"Let N be the splitting field of $f(X)=X^4+9$ over $\mathbb{Q}$, and let $G = Gal(N/\mathbb{Q})$.
Using the fact that $α = \sqrt{3}\exp{\frac{πi}{4}}$ is a root of $f(X)$ and $α^{2} = 3i$, show that $|G| = 4 $ and that $G$ contains elements $σ$ and $τ$ such that $σ(α) = iα$ and $τ (α) = −α$.
Find $σ(i)$ and $τ(i)$, and find the orders of $σ$ and $τ$."
Let $N = \mathbb{Q}(\alpha,i)$
so the $deg(N)=[\mathbb{Q}(\alpha,i):\mathbb{Q}]=[\mathbb{Q}(\alpha,i):\mathbb{Q}(i)][\mathbb{Q}(i):\mathbb{Q}]$
We know $\alpha^2=3i$ so $\alpha^2 \in \mathbb{Q}(i)$,so
$deg(N)=[\mathbb{Q}(\alpha,i):\mathbb{Q}(i)][\mathbb{Q}(i):\mathbb{Q}]=2 \times 2=4$
$\lvert G\rvert = deg(N) = 4$
Now this is where I am stuck, why are $σ(α) = iα$ and $τ (α) = −α$?

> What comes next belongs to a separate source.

Estimates from a network trained on simulations for real and hypothetical materials (not first-principles results):

With ML-r²SCAN+rVV10 with HSE06 band edges, we obtain for a film of P21/c Ba2TiO4(10-1) on P42/mnm MgF2(100) a VBO (film relative to the substrate) of 3.46 eV. Calculations on RhIrB2 [C2/m] with ML-DFT-r2SCAN yield an average linear thermal expansion coefficient at 300 K of 6.8 ppm/K. With ML-DFT-HSE06, we obtain for Sc3S2 [R-3c] a predicted electronic band gap of 0.00 eV. Calculations on GdHfBiO5 [P1] with ML-r²SCAN+rVV10 yield a ΔHf of -3.04 eV/atom. Calculations on K2SnSe3 [P-1] with ML-DFT-r2SCAN yield an optical dielectric constant calculated with r2SCAN of 4.21. With ML-DFT-r2SCAN, we obtain for the Ba5Sn2Bi (112) surface [I4/mcm] a specific surface energy of 0.46 J m⁻². Calculations on KY2SbS4 [Cmcm] with ML-DFT-r2SCAN (remark: without LO-TO splitting) yield an ω_max(Γ) of 330 cm^-1. Calculations on a film of Fm-3m SrO(100) on F-43m TiNiSn(110) with ML-r²SCAN+rVV10 with HSE06 band edges yield a VBO (film relative to the substrate) of -3.09 eV. Calculations on C6H20CoCl2O12 [P-1] with ML-r²SCAN+U+rVV10 yield a mh of 17.7 mₑ. Calculations on Cu(111) on CaF2(111) (fluorite structure) with ML-r²SCAN+rVV10 with HSE06 band edges yield an n-type barrier height of 3.99 eV. Calculations on CaPt2Hg2O4 [P4/nbm] with ML-GW (G0W0 from r²SCAN) yield a predicted electronic band gap of 0.71 eV. Calculations on a single P ↔ Rh site swap in Rh3P [Pnma] (charge: 0) with ML-DFT-r2SCAN yield a formation energy of a close antisite pair of 3.07 eV. Calculations on HfRhAgAu [P4mm] with ML-DFT-r2SCAN yield an intraband plasma frequency of 4.57 eV. Calculations on the Al0.9375Ga0.0625As0.4375Sb0.5625/Hg0.0625Cd0.9375S0.8125Se0.0625Te0.125 interface on AlP(001) with ML-HSE06 + spin-orbit coupling (remark: this method failed a lab check) yield a CBO (second layer relative to the first layer) of -0.52 eV. With ML-DFT-r2SCAN, we obtain for TiIn2 [I41/amd] an intrinsic resistivity at 300 K of 37.3 micro-ohm cm. With ML-r²SCAN+rVV10, we obtain for a-S38Ge15Ta47 (remark: a learned potential made the glass) a density (d) of 10.16 g cm⁻³. With ML-DFT-r2SCAN, we obtain for amorphous Si87Ti13 oxide (remark: a learned potential made the glass) a predicted band gap (tail states included) of 4.00 eV. Calculations on the V2Pd4S3N3 (10-13) surface [P3m1] with ML-RPBE yield an E_ads(H) from RPBE of -0.39 eV. Calculations on Ba4Nb3VO12 [Im-3m] with ML-DFT-HSE06 yield a predicted electronic band gap of 0.00 eV. Calculations on Sr3Al2F12 [Pnnm] with ML-DFT-r2SCAN yield a bulk modulus B of 64 GPa. Calculations on TlReAgPtF10 [P-31c] with ML-DFT-HSE06 yield a predicted electronic band gap of 2.96 eV. Calculations on amorphous Ta50Y40Al10 oxynitride with 8% N with ML-DFT-r2SCAN (remark: a learned potential made the glass) yield a static relative permittivity εr of 19.2. Calculations on Ba4MgAs2O10 [P4/nmm] with ML-r²SCAN+rVV10 yield a bulk modulus B of 101 GPa. Calculations on the manganese tellurite (100) surface [Pbca] with ML-DFT-r2SCAN yield a VBM depth below vacuum of 4.82 eV.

I understand $σ$ and $τ$ permute the roots of $f(x)$, so we can choose $σ$ and $τ$ to do this, but that isn't enough to SHOW that $σ(α) = iα$ and $τ (α) = −α$
Recall that the Galois' group of the irreducible polynomial $f$ acts transitively on its roots and note that $-\alpha$ and $i\alpha$ are roots of $f$. So there exists such $\sigma$ and $\tau$. Finally, $$ \sigma(i)=\sigma(\frac{\alpha^2}{3})=\frac{\sigma(\alpha)^2}{3}=\frac{(i\alpha)^2}{3}=-i $$ And analogously $$ \tau(i)=\frac{\tau(\alpha)^2}{3}=\frac{(-\alpha)^2}{3}=i $$